What you should do
All of the data needs to be repeated exactly.

Collected material
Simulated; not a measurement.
{"formula": "Ti5MoC6", "space_group": "C2/m", "property": "surface energy and work function", "of": {"face": "(1 0 -1)", "termination": "Ti5MoC6, with Ti5MoC6 at 2.16 Å beneath it as cut"}, "method": {"name": "r²SCAN on a slab", "program": "dft", "known_error": "In our r²SCAN tests, work functions were 0.2 eV too low on average and up to 0.7 (37 faces of 16 crystals), and five elements' mean surface energies within 21% of measurement; compounds' are untested."}, "notes": ["The surface stress is rough: in our test on one face of a metal, it went from 0.8 to 1.9 N/m with the mesh and the thickness.", "The cut breaks 28.5 Ti–Ti (3.04 to 3.06 Å), 17.8 Ti–C (2.16 to 2.17 Å), 14.3 Ti–Mo (3.06 Å) and 3.6 Mo–C (2.16 Å) bonds per nm², for the two new faces together.", "The slab is bare and stoichiometric. A learned potential (PET-OMat) chose its cut and starting positions, from which r²SCAN relaxed it. A reconstruction may have been missed, and no other thickness was tried."], "values": {"surface_energy_J_per_m2": 1.58, "work_function_eV": 4.03, "tensile_surface_stress_averaged_over_directions_N_per_m": 3.4, "outer_atoms_move_out_from_slab_middle_A": {"C": 0.02, "Ti": -0.09, "Mo": -0.18}}, "structure": {"cell": {"a": 5.296, "b": 9.176, "c": 5.296, "beta": 109.46}, "sites": [["Ti", "2a", 0, 0, 0], ["Ti", "4g", 0, 0.3319, 0], ["Ti", "4h", 0, 0.1666, 0.5], ["Mo", "2d", 0, 0.5, 0.5], ["C", "4i", 0.2497, 0, 0.7502], ["C", "8j", 0.2498, 0.167, 0.2507]], "relaxed_in": "r²SCAN", "starting_structure": "a calculated one from the Alexandria database", "slab": {"atoms": 60, "thickness_A": 10.8, "surface_cell": {"a": 6.12, "b": 9.18, "gamma": 90.0}}}, "ground_state": {"method": "r²SCAN", "program": "dft", "energy_above_hull_meV_per_atom": 18, "magnetic_order": "none"}, "run_times": {"this_property": ["The learned potential PET-OMat, first guess at the structure, which DFT may not use (12 atoms): 11 s on 4 vCPUs (AMD EPYC).", "The learned potential PET-OMat, screening and relaxations of candidate slabs, 3 runs (at most 112 atoms): from 30 s (1 face) to 4.5 min (17 faces) on 16 vCPUs (AMD EPYC), summing to 5.5 min.", "r²SCAN relaxation in a fixed cell, 3 runs (cell with vacuum): from 29 s (36 atoms, 49 k-points, 4 steps) to 56 s (60 atoms, 30 k-points, 4 steps) on 16 vCPUs (AMD EPYC), summing to 2.1 min.", "r²SCAN single point, 6 runs: from 19 s (12 atoms, 1,620 k-points) to 68 s (60 atoms, 56 k-points, cell with vacuum) on 16 vCPUs (AMD EPYC), summing to 4.1 min.", "Together these used 3.1 vCPU-hours.", "These runs were for 3 cuts of its faces together."]}}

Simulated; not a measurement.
{"formula": "La2Co2O5", "space_group": "Pnma", "property": "effective masses", "method": {"name": "r²SCAN+U without spin–orbit coupling or phonons, as the bare bands' conductivity masses, averaged over each edge's carriers at 300 K", "program": "The DFT code and BoltzTraP2 26.3.1"}, "notes": ["A carrier's mass is the harmonic mean over directions.", "The distance to the next band is the least at one k-point, among the states within 0.1 eV of the edge.", "The moments are held in their order, which a real crystal may have lost at 300 K. Another order, even of nearly the same energy, can halve or double a heavy mass.", "Values are capped at 50 mₑ. A heavier mass is only rough, and the interpolation's noise can make it far too light.", "These masses can depend strongly on the U, and with the same U two codes differed by a quarter in one of our tests. Real carriers in such a crystal may hop as small polarons, which are left out.", "The remaining notes are on the crystal's structure and ground state.", "In our tests on oxides, the gap in r²SCAN with a U missed measured ones by 0.5 eV on average, and was about as often too wide as too narrow.", "r²SCAN+U can choose the wrong magnetic order, or give one to a crystal that really has none."], "caution": "Some of these results are doubtful; see the notes after them.", "values": {"electron_mass_mₑ": 1.0, "electron_masses_by_direction_mₑ": {"along a": 0.94, "along c": 0.97, "along b": 1.1}, "electron_density_of_states_mass_mₑ": 0.92, "effective_density_of_conduction_states_at_300_K_per_cm3": 2.2e+19, "conduction_bottom_at": "Γ", "distance_to_the_next_conduction_band_of_its_spin_eV": 0.07, "hole_mass_mₑ": 4.9, "hole_masses_by_direction_mₑ": {"along a": 2.7, "along c": 4.4, "along b": "over 50"}, "hole_density_of_states_mass_mₑ": 6.7, "effective_density_of_valence_states_at_300_K_per_cm3": 4.4e+20, "valence_top_at": "Γ", "distance_to_the_next_valence_band_of_its_spin_eV": 0.0}, "structure": {"cell": {"a": 5.523, "b": 15.888, "c": 5.676}, "sites": [["La", "8d", 0.0303, 0.1125, 0.4862], ["Co", "4a", 0, 0, 0], ["Co", "4c", 0.0508, 0.25, 0.9467], ["O", "4c", 0.4071, 0.25, 0.8807], ["O", "8d", 0.0326, 0.6407, 0.9213], ["O", "8d", 0.284, 0.0172, 0.7821]], "relaxed_in": "r²SCAN+U (U = 2.3 eV on Co)", "starting_structure": "a calculated one from the Materials Project"}, "ground_state": {"method": "r²SCAN+U", "program": "dft", "energy_above_hull_meV_per_atom": 24, "magnetic_order": "antiferromagnetic"}, "notes_on_the_results": {"notes": ["Holes, whose edge lies at Γ: 2.67 mₑ along a, 4.39 along c and 180 along b, with a harmonic mean of 4.93. Their density-of-states mass, with all bands and valleys, is 6.71 mₑ. At the edge's own wavevector, the next band of its spin lies 0.01 eV lower. Among the states within 0.1 eV of the edge, that vertical distance falls to zero."], "on_the_method": {"known_error": "We have no test on magnets or on bands as narrow as its holes', whose masses depend strongly on the functional and the U, and whose real carriers often hop as small polarons."}}, "run_times": {"this_property": ["r²SCAN+U single point with band energies, 8 runs (36 atoms, 100 k-points, spin-polarised): from 84 s (bands at 43 k-points) to 4.9 min (bands at 235 k-points) on 16 vCPUs (AMD EPYC), summing to 24 min.", "BoltzTraP2, band interpolation and Boltzmann transport (36 atoms, 22 bands, 565 irreducible k-points): 25 s on 4 vCPUs (AMD EPYC).", "Together these used 6.5 vCPU-hours."]}}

Output for this task
Simulated; not a measurement.
{"formula": "Ti5MoC6", "space_group": "C2/m", "property": "surface energy and work function", "of": {"face": "(1 0 -1)", "termination": "Ti5MoC6, with Ti5MoC6 at 2.16 Å beneath it as cut"}, "method": {"name": "r²SCAN on a slab", "program": "dft", "known_error": "In our r²SCAN tests, work functions were 0.2 eV too low on average and up to 0.7 (37 faces of 16 crystals), and five elements' mean surface energies within 21% of measurement; compounds' are untested."}, "notes": ["The surface stress is rough: in our test on one face of a metal, it went from 0.8 to 1.9 N/m with the mesh and the thickness.", "The cut breaks 28.5 Ti–Ti (3.04 to 3.06 Å), 17.8 Ti–C (2.16 to 2.17 Å), 14.3 Ti–Mo (3.06 Å) and 3.6 Mo–C (2.16 Å) bonds per nm², for the two new faces together.", "The slab is bare and stoichiometric. A learned potential (PET-OMat) chose its cut and starting positions, from which r²SCAN relaxed it. A reconstruction may have been missed, and no other thickness was tried."], "values": {"surface_energy_J_per_m2": 1.58, "work_function_eV": 4.03, "tensile_surface_stress_averaged_over_directions_N_per_m": 3.4, "outer_atoms_move_out_from_slab_middle_A": {"C": 0.02, "Ti": -0.09, "Mo": -0.18}}, "structure": {"cell": {"a": 5.296, "b": 9.176, "c": 5.296, "beta": 109.46}, "sites": [["Ti", "2a", 0, 0, 0], ["Ti", "4g", 0, 0.3319, 0], ["Ti", "4h", 0, 0.1666, 0.5], ["Mo", "2d", 0, 0.5, 0.5], ["C", "4i", 0.2497, 0, 0.7502], ["C", "8j", 0.2498, 0.167, 0.2507]], "relaxed_in": "r²SCAN", "starting_structure": "a calculated one from the Alexandria database", "slab": {"atoms": 60, "thickness_A": 10.8, "surface_cell": {"a": 6.12, "b": 9.18, "gamma": 90.0}}}, "ground_state": {"method": "r²SCAN", "program": "dft", "energy_above_hull_meV_per_atom": 18, "magnetic_order": "none"}, "run_times": {"this_property": ["The learned potential PET-OMat, first guess at the structure, which DFT may not use (12 atoms): 11 s on 4 vCPUs (AMD EPYC).", "The learned potential PET-OMat, screening and relaxations of candidate slabs, 3 runs (at most 112 atoms): from 30 s (1 face) to 4.5 min (17 faces) on 16 vCPUs (AMD EPYC), summing to 5.5 min.", "r²SCAN relaxation in a fixed cell, 3 runs (cell with vacuum): from 29 s (36 atoms, 49 k-points, 4 steps) to 56 s (60 atoms, 30 k-points, 4 steps) on 16 vCPUs (AMD EPYC), summing to 2.1 min.", "r²SCAN single point, 6 runs: from 19 s (12 atoms, 1,620 k-points) to 68 s (60 atoms, 56 k-points, cell with vacuum) on 16 vCPUs (AMD EPYC), summing to 4.1 min.", "Together these used 3.1 vCPU-hours.", "These runs were for 3 cuts of its faces together."]}}

Simulated; not a measurement.
{"formula": "La2Co2O5", "space_group": "Pnma", "property": "effective masses", "method": {"name": "r²SCAN+U without spin–orbit coupling or phonons, as the bare bands' conductivity masses, averaged over each edge's carriers at 300 K", "program": "The DFT code and BoltzTraP2 26.3.1"}, "notes": ["A carrier's mass is the harmonic mean over directions.", "The distance to the next band is the least at one k-point, among the states within 0.1 eV of the edge.", "The moments are held in their order, which a real crystal may have lost at 300 K. Another order, even of nearly the same energy, can halve or double a heavy mass.", "Values are capped at 50 mₑ. A heavier mass is only rough, and the interpolation's noise can make it far too light.", "These masses can depend strongly on the U, and with the same U two codes differed by a quarter in one of our tests. Real carriers in such a crystal may hop as small polarons, which are left out.", "The remaining notes are on the crystal's structure and ground state.", "In our tests on oxides, the gap in r²SCAN with a U missed measured ones by 0.5 eV on average, and was about as often too wide as too narrow.", "r²SCAN+U can choose the wrong magnetic order, or give one to a crystal that really has none."], "caution": "Some of these results are doubtful; see the notes after them.", "values": {"electron_mass_mₑ": 1.0, "electron_masses_by_direction_mₑ": {"along a": 0.94, "along c": 0.97, "along b": 1.1}, "electron_density_of_states_mass_mₑ": 0.92, "effective_density_of_conduction_states_at_300_K_per_cm3": 2.2e+19, "conduction_bottom_at": "Γ", "distance_to_the_next_conduction_band_of_its_spin_eV": 0.07, "hole_mass_mₑ": 4.9, "hole_masses_by_direction_mₑ": {"along a": 2.7, "along c": 4.4, "along b": "over 50"}, "hole_density_of_states_mass_mₑ": 6.7, "effective_density_of_valence_states_at_300_K_per_cm3": 4.4e+20, "valence_top_at": "Γ", "distance_to_the_next_valence_band_of_its_spin_eV": 0.0}, "structure": {"cell": {"a": 5.523, "b": 15.888, "c": 5.676}, "sites": [["La", "8d", 0.0303, 0.1125, 0.4862], ["Co", "4a", 0, 0, 0], ["Co", "4c", 0.0508, 0.25, 0.9467], ["O", "4c", 0.4071, 0.25, 0.8807], ["O", "8d", 0.0326, 0.6407, 0.9213], ["O", "8d", 0.284, 0.0172, 0.7821]], "relaxed_in": "r²SCAN+U (U = 2.3 eV on Co)", "starting_structure": "a calculated one from the Materials Project"}, "ground_state": {"method": "r²SCAN+U", "program": "dft", "energy_above_hull_meV_per_atom": 24, "magnetic_order": "antiferromagnetic"}, "notes_on_the_results": {"notes": ["Holes, whose edge lies at Γ: 2.67 mₑ along a, 4.39 along c and 180 along b, with a harmonic mean of 4.93. Their density-of-states mass, with all bands and valleys, is 6.71 mₑ. At the edge's own wavevector, the next band of its spin lies 0.01 eV lower. Among the states within 0.1 eV of the edge, that vertical distance falls to zero."], "on_the_method": {"known_error": "We have no test on magnets or on bands as narrow as its holes', whose masses depend strongly on the functional and the U, and whose real carriers often hop as small polarons."}}, "run_times": {"this_property": ["r²SCAN+U single point with band energies, 8 runs (36 atoms, 100 k-points, spin-polarised): from 84 s (bands at 43 k-points) to 4.9 min (bands at 235 k-points) on 16 vCPUs (AMD EPYC), summing to 24 min.", "BoltzTraP2, band interpolation and Boltzmann transport (36 atoms, 22 bands, 565 irreducible k-points): 25 s on 4 vCPUs (AMD EPYC).", "Together these used 6.5 vCPU-hours."]}}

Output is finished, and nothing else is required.